Real-time stream processing allows to process individual events with a maximum throughput per
unit of time but with additional resources like memory and CPU. For example, Apache Flink
processes each event immediately, applying the approaches mentioned above.
5. Analytical data store: Many big data solutions prepare data for analysis and then serve the
processed data in a structured format that can be queried using analytical tools. The analytical data
store used to serve these queries can be a Kimball-style relational data warehouse, as seen in most
traditional business intelligence (BI) solutions. Alternatively, the data could be presented through a
low-latency NoSQL technology such as HBase, or an interactive Hive database that provides a
metadata abstraction over data files in the distributed data store. Azure Synapse Analytics provides
a managed service for large-scale, cloud-based data warehousing. HDInsight supports Interactive
Hive, HBase, and Spark SQL, which can also be used to serve data for analysis.

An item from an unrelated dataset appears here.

Simulation summary

When Ga2CuPtCa in P4/nmm, no. 129 is calculated with DFT-r2SCAN, the electron occupation of the 5d subshell per platinum atom is 9.1, the occupied Pt 5d band center relative to the Fermi level is -3.70 eV, the electron occupation of the 3d subshell per copper atom is 9.7, the occupied Cu 3d band center relative to the Fermi level is -3.40 eV, the electron occupation of the 4s subshell per gallium atom is 1.3 and the occupied Ga 4s band center relative to the Fermi level is -6.69 eV. When Al3ZnLi4 in P-4m2, no. 115 is calculated with DFT-r2SCAN, the lightness (L*) is 78, the CIELAB a* (+ red, − green) is -2, the b* (CIELAB color) is -7 and the chroma (C*ab) is 8. When K3V(O2)4 in I-42m is calculated with DFT-HSE06, the calculated energy gap is 3.06 eV. When HfNi3Zn9 in C2/m is calculated with DFT-r2SCAN, the density of states at the Fermi level with spin-orbit coupling is 0.35 per eV per atom and the binding energy per atom relative to free atoms (SOC included) is 2.76 eV/atom. We ran DFT-r2SCAN on In2ZnPt9 in P4/mmm, no. 123 and found that its volume-normalised absorption cross-section of a small spherical particle in water over 400–700 nm is 12 μm²/μm³ and its volume-normalised absorption cross-section of a small spherical particle in water over 700–1350 nm is 4.7 μm²/μm³. When SnY4AsSe2 in P2/m, no. 10 is calculated with r²SCAN+rVV10, the volume-normalised absorption cross-section of a small spherical particle in water over 400–700 nm is 14 μm²/μm³ and the volume-normalised absorption cross-section of a small spherical particle in water over 700–1350 nm is 9.4 μm²/μm³. When RuTaBaAs2 in I-4m2, no. 119 is calculated with DFT-r2SCAN, the real part of the dielectric constant at a wavelength of 633 nm is 6.9 and the ε2 at 633 nm is 9.6. When C10H18P2Pb in C2/c is calculated with r²SCAN+rVV10, the electron m* (∥ b) is 0.34 m0, the conduction-band effective mass along c is 0.70 m0 and the electron effective mass m* parallel to the reciprocal axis a* is 7.3 m0. When CuAu6Sn in P4/mmm is calculated with DFT-r2SCAN, the ε″ (interband, 3 eV) is 8.5 and the ε″ (interband, 5 eV) is 5.7. When CaInF3 in R3m is calculated with DFT-r2SCAN, the incompressibility is 38 GPa. When SrMgRh in P-62m is calculated with DFT-r2SCAN, the electric field gradient Vzz at Sr is -2.94 ×10²¹ V/m², the EFG asymmetry parameter η at the Sr site is 0.07, the Sr NQCC (absolute value) is 21.7 MHz, the highest zero-field quadrupole resonance frequency of the Sr nuclei is 3.62 MHz, the electric field gradient Vzz at Mg is -0.74 ×10²¹ V/m² and the EFG asymmetry parameter η at the Mg site is 0.09. We ran DFT-r2SCAN on Ga4AuCa5 in P4/mmm, no. 123 and found that its 3d-projected local density of states at the Fermi level per eV per calcium atom is 0.36, its 5d-projected local density of states at the Fermi level per eV per gold atom is 0.047, its 4s-projected local density of states at the Fermi level per eV per gallium atom is 0.042 and its 4p-projected local density of states at the Fermi level per eV per gallium atom is 0.50. We ran DFT-r2SCAN on La2NiZn in P21/m and found that its average La Bader charge is 1.07 e, its average Ni Bader charge is -1.24 e and its average Zn Bader charge is -0.91 e. We ran DFT-r2SCAN on Y2ScS3 in P-3m1 and found that its ε″ (interband, 0.5 eV) is 15, its ε″ (interband, 0.75 eV) is 5.2, its ε″ (interband, 1 eV) is 2.8, its ε″ (interband, 1.25 eV) is 2.0, its ε″ (interband, 1.5 eV) is 1.6 and its ε″ (interband, 2 eV) is 1.4. When potassium dititanate (K2Ti2O5) in C2/m, no. 12 is calculated with r²SCAN shifted to the HSE06 gap, the direct absorption onset at α = 1 μm⁻¹ is 5.10 eV, the calculated onset energy in excess of the band gap Eg is 0.05 eV, the direct absorption onset at α = 10 μm⁻¹ is 5.46 eV, the 589 nm absorption coefficient due to k-conserving transitions is 0.00 per μm and the ideal solar cell efficiency for a 0.5 μm thick absorber with direct absorption only is 0.0 %. We ran r²SCAN+rVV10 on C16H14INO in P21 and found that its shortest H–O distance is 0.99 angstrom, its shortest C–H distance is 1.08 angstrom, its smallest carbon–carbon separation d_min is 1.21 angstrom, its shortest C–N distance is 1.33 angstrom, its shortest C–O distance is 1.41 angstrom and its shortest C–I distance is 2.10 angstrom. When CaNi2FeP3O12 in Imma, no. 74 is calculated with r²SCAN+U shifted to the HSE06 gap, the direct absorption onset at α = 1 μm⁻¹ is 3.51 eV, the calculated onset energy in excess of the band gap Eg is 0.09 eV, the direct absorption onset at α = 10 μm⁻¹ is 3.84 eV, the 589 nm absorption coefficient due to k-conserving transitions is 0.00 per μm and the ideal solar cell efficiency for a 0.5 μm thick absorber with direct absorption only is 1.3 %. We ran r²SCAN+rVV10 on Au4MgBa2Sb3 in P-4m2, no. 115 and found that its volume-normalised absorption cross-section of a small spherical particle in water over 400–700 nm is 16 μm²/μm³ and its volume-normalised absorption cross-section of a small spherical particle in water over 700–1350 nm is 6.8 μm²/μm³. We ran DFT-r2SCAN on Ni4Co2Sr3P6 in Immm, no. 71 and found that its average Sr Bader charge is 1.42 e, its average Co Bader charge is 0.20 e, its average Ni Bader charge is 0.09 e and its average P Bader charge is -0.84 e. We ran DFT-r2SCAN on Y2NiRh in P21/m and found that its second-order elastic constant C46 is 1.9 GPa. When YAgNa2Br6 in R3, no. 146 is calculated with r²SCAN+rVV10 shifted to the HSE06 gap, the refractive index n (λ → ∞) is 1.84, the high-frequency dielectric constant is 3.38, the index of refraction at 589 nm is 1.88, the birefringence Δn at long wavelengths is 0.002, the optical birefringence at 589 nm is 0.003 and the Abbe coefficient is 28. We ran DFT-r2SCAN on Ni4YLa in F-43m, no. 216 and found that its ε″ (interband, 0.5 eV) is 70, its ε″ (interband, 0.75 eV) is 65, its ε″ (interband, 1 eV) is 65, its ε″ (interband, 1.25 eV) is 48, its ε″ (interband, 1.5 eV) is 28 and its ε″ (interband, 2 eV) is 24. When Rb4Ag2BiAs in Amm2 is calculated with DFT-HSE06, the calculated energy gap is 1.56 eV. When ZrHfGe2 in Pmc2_1, no. 26 is calculated with DFT-r2SCAN, the reflectivity for light of wavelength 450 nm is 45 %, the reflectivity for light of wavelength 550 nm is 48 %, the reflectivity for light of wavelength 633 nm is 51 % and the reflectivity for light of wavelength 650 nm is 52 %.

6. Analytics and Reporting
The majority of Big Data solutions are built in a way that facilitates further analysis and reporting
in order to gain valuable insights. The analysis reports should be presented in a user-friendly format
(tables, diagrams, typewritten text, etc.), meaning that the results should be visualized. Depending
on the type and complexity of visualization, additional programs, services, or add-ons can be added
to the system (table or multidimensional cube models, analytical notebooks, etc.).

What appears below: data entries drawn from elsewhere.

Calculated properties

Compound	Space group	Case	Functional	Remark	Result	experiment
rock-salt ZrN	Fm-3m	neutral N vacancy, 32-atom cell, N-rich	PET-OMat-S (machine-learned potential)	-	defect formation energy 3.3 eV	-
BaSr2Cl6	P-6	-	PBEsol	-	electron effective mass 0.57 mₑ	-
Ge₃As₄	No. 215	-	r2SCAN	-	longitudinal wave velocity of the polycrystalline aggregate 4.421 km s⁻¹; aggregate shear-wave velocity VS 2.600 km s⁻¹; θD from elastic constants 300.4 K	-
Ni₃Sn₂Sb₂	No. 12	(001) surface plane, 5.2-Å-thick slab	SevenNet-0 (machine-learned potential)	-	γ_surf 0.5 J/m^2	-
NbCo₂Ni	No. 123	-	LDA	doubtful: it includes the strain energy of another functional's geometry	formation enthalpy -0.3 eV/atom	-
In₃GaAl₂P₆	No. 115	-	PBE	-	lattice constant a 4.044 Å; unit cell dimension c 17.23 Å	-
CoNiAl₂	No. 25	(110) surface plane, 8.7-Å-thick slab	PBEsol	-	electronic DOS in a window of about ±0.2 eV centered on the Fermi energy 0.882 states/eV per atom	-
Mg2Cd2HgTeSe4	C2	(100) surface, 14.5 Å film	PBEsol	doubtful: the cells may differ in a second way, such as a distortion that only some of them made, so their differences needn't come from the stated change	γ_surf 0.7 J/m^2	-
Ge3Si	R-3m	neutral Si-on-Ge antisite (site 1 of 3), 72-atom cell	PBE	-	mean outward relaxation of the nearest neighbours around the defect -0.043 Å; largest displacement of a host atom 0.049 Å	-
ZnSiAs₂	No. 160	Sb-on-Zn substitution, sublattice concentration 1/7	RPBE	doubtful: it includes the strain energy of another functional's geometry	substitution energy 1.6 eV	-
TiNbO4	I-4m2	-	PBE	doubtful	electronic DOS in a window of about ±0.4 eV centered on the Fermi energy 0.497 states/eV per atom; spin polarization around the Fermi energy 45.49 %	-
MgAg2	Cmcm	(001) surface, 9.5 Å film	PBE	-	calculated energy gap 0.0 eV	-
ordered W₀.₅Mo₀.₅Ge₀.₂₅Si₁.₇₅	No. 6	neutral Si vacancy defect (site 7 of 7), 24-atom supercell	PBEsol	-	mean outward relaxation of the nearest neighbours around the defect -0.023 Å; largest displacement of a host atom 0.136 Å	-
TiCu	No. 123	-	PET-MAD-S 1.6 (machine-learned potential)	doubtful: it relaxed to a cell whose proportions differ from the given one's by over 8%	cell volume per atom 14 Å^3/atom	volume 14.08 Å³/atom (diffraction)
PbGe₇	No. 156	neutral F interstitial, 32-atom supercell	PBEsol	-	electronic DOS in a window of about ±0.4 eV centered on the Fermi energy 0.164 states/eV per atom	-
GaAl2P3	P3m1	(11-20) surface, 5.8 Å film	PBEsol	-	mean nearest-neighbour (NN) spacing 2.339 Å; distance between the top and bottom atomic planes of the slab 4.263 Å; separation of the closest pair of atoms 2.317 Å	-
L10 PdAu	No. 123	-	PET-OMat-S (machine-learned potential)	-	arithmetic mean of the Voigt and Reuss shear moduli 27.82 GPa; Hill-averaged Young's modulus 78.59 GPa; mixing energy relative to Pd and Au in the Fm3̄m structure -97.68 meV atom⁻¹; Poisson's ratio (Voigt–Reuss–Hill average) 0.412; longitudinal wave velocity of the polycrystalline aggregate 3.499 km s⁻¹; aggregate shear-wave velocity VS 1.352 km s⁻¹	-
RuIr	No. 187	-	LDA	-	electronic DOS in a window of about ±0.2 eV centered on the Fermi energy 0.915 states/eV per atom; Fermi velocity averaged over the Fermi surface 5.311 10⁵ m/s	-
Ni₂Au	No. 12	(100) surface plane, 19.6-Å-thick slab	PBE	-	magnetic moment 0.4 Bohr magnetons per atom	-
MgI₂	-	2D slab	HSE06+D3(BJ)	-	calculated largest Eg near the Fermi energy 4.630 eV; calculated HOMO-LUMO energy gap ΔEHL 4.630 eV	-
ordered Mg₀.₂₅Cd₀.₂₅Zn₀.₅O	No. 38	(010) surface plane, 3.9-Å-thick slab	LDA	-	work function Φ 5.9 eV	-
monoclinic HfO₂	-	-	AM05	doubtful: it includes the strain energy of another functional's geometry	formation enthalpy -3.6 eV/atom	formation enthalpy -1145 kJ/mol (298 K, Barin thermochemical tables)
NiSiAs	F-43m	(110) surface, 9.9 Å film	LDA	-	mean nearest-neighbour (NN) spacing 2.332 Å; distance between the top and bottom atomic planes of the slab 7.877 Å; separation of the closest pair of atoms 2.225 Å	-
SnBi₂SeS₂	No. 71	-	SCAN	doubtful: it includes the strain energy of another functional's geometry	excess enthalpy over a mechanical mixture of Immm SnBi₂Se₃ and Immm SnBi₂S₃ 11.33 meV atom⁻¹	-
MgCd2Zn3O6	C2	-	SevenNet-0 (machine-learned potential)	-	formation enthalpy -1.5 eV/atom	-
Ba₃Ti₂NbO₉	No. 164	-	PBE	-	formation enthalpy -3.0 eV/atom	-
SnPtS₂Se₂	No. 156	P-on-S substitution (next to 3 Pt), sublattice concentration 1/8	PBE+D3(BJ)	-	lattice constant a 3.735 Å; unit cell dimension c 10.39 Å; average bond length at the dopant site (3 nearest neighbors) 2.393 Å; volume change per atom -1.472 %	-
ZrGeSi4N8	P1	-	PBE	-	excess enthalpy over a mechanical mixture of Cc GeSi₂N₄ and Cc ZrSi₂N₄ 72.03 meV atom⁻¹	-
ThAgPO	No. 129	(100) surface plane, 5.9-Å-thick slab	r2SCAN	-	γ_surf 1.6 J/m^2	-
Sc₃CoC₄	No. 71	(100) surface plane, 5.1-Å-thick slab	r2SCAN	-	mean nearest-neighbour (NN) spacing 1.823 Å; distance between the top and bottom atomic planes of the slab 3.349 Å; separation of the closest pair of atoms 1.342 Å	-
HfSSe	P3m1	sheet, 3 layers	r2SCAN	doubtful	CBM depth below vacuum 5.2 eV	-
Tl₂TiF₆	No. 164	-	LDA	-	formation enthalpy -2.9 eV/atom	-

To achieve this goal, ingested and transformed data should be persisted in an analytical data store,
solution, or database in the appropriate format or structure optimized for faster ad-hoc queries, quick
access and scalability to support large number of users.
The first popular approach is data warehouses, which is in essence a database optimized for read
operations using column-based storage, optimized reporting schema and SQL Engine. This
approach is usually applied when the data structure is known in advance and sub-second query
latency is critical to support rich reporting functionality and ad-hoc user queries. For example, AWS
Redshift, HP Vertika, Click House, Citrus PostgreSQL.
The next popular approach is data lakes. The original goal of a data lake was to democratize access
to data for different uses cases, including machine learning algorithms, reporting, post-processing
of data on the same ingested raw data. It works but with some limitations. This approach simplifies
the complexity of overall solutions because a data warehouse is not required by default, so less tools
and data transformations are needed. However, the performance of engines used for reporting is
significantly lower even for Parget, Delta, Iceberg optimized formats. A typical example of this
approach is the Classical Apache Spark setup which persists ingested data in Delta or Iceberg format
and Pesto Query Engine.
The last trend is to combine both previous approaches in one and it is known as a lakehouse. In
essence, the idea is to have a data lake with highly optimized data format and storage and SQL
vector-based engine similar to data warehouses but based on Delta format which supports
ACID/versions. For example, Data Bricks Enterprise version achieved performance for typical
reporting queries better than classical data warehouse solutions.
Data warehouse vs data lake vs data lakehouse — Image by author, inspired by the source
7. Orchestration
Mostly, Big Data analytics solutions have similar repetitive business processes which include data
collection, transfer, processing, uploading in analytical data stores, or direct transmission to the
report. That’s why companies leverage orchestration technology to automate and optimize all the
stages of data analysis.
Different Big Data tools can be used in this area depending on goals and skills.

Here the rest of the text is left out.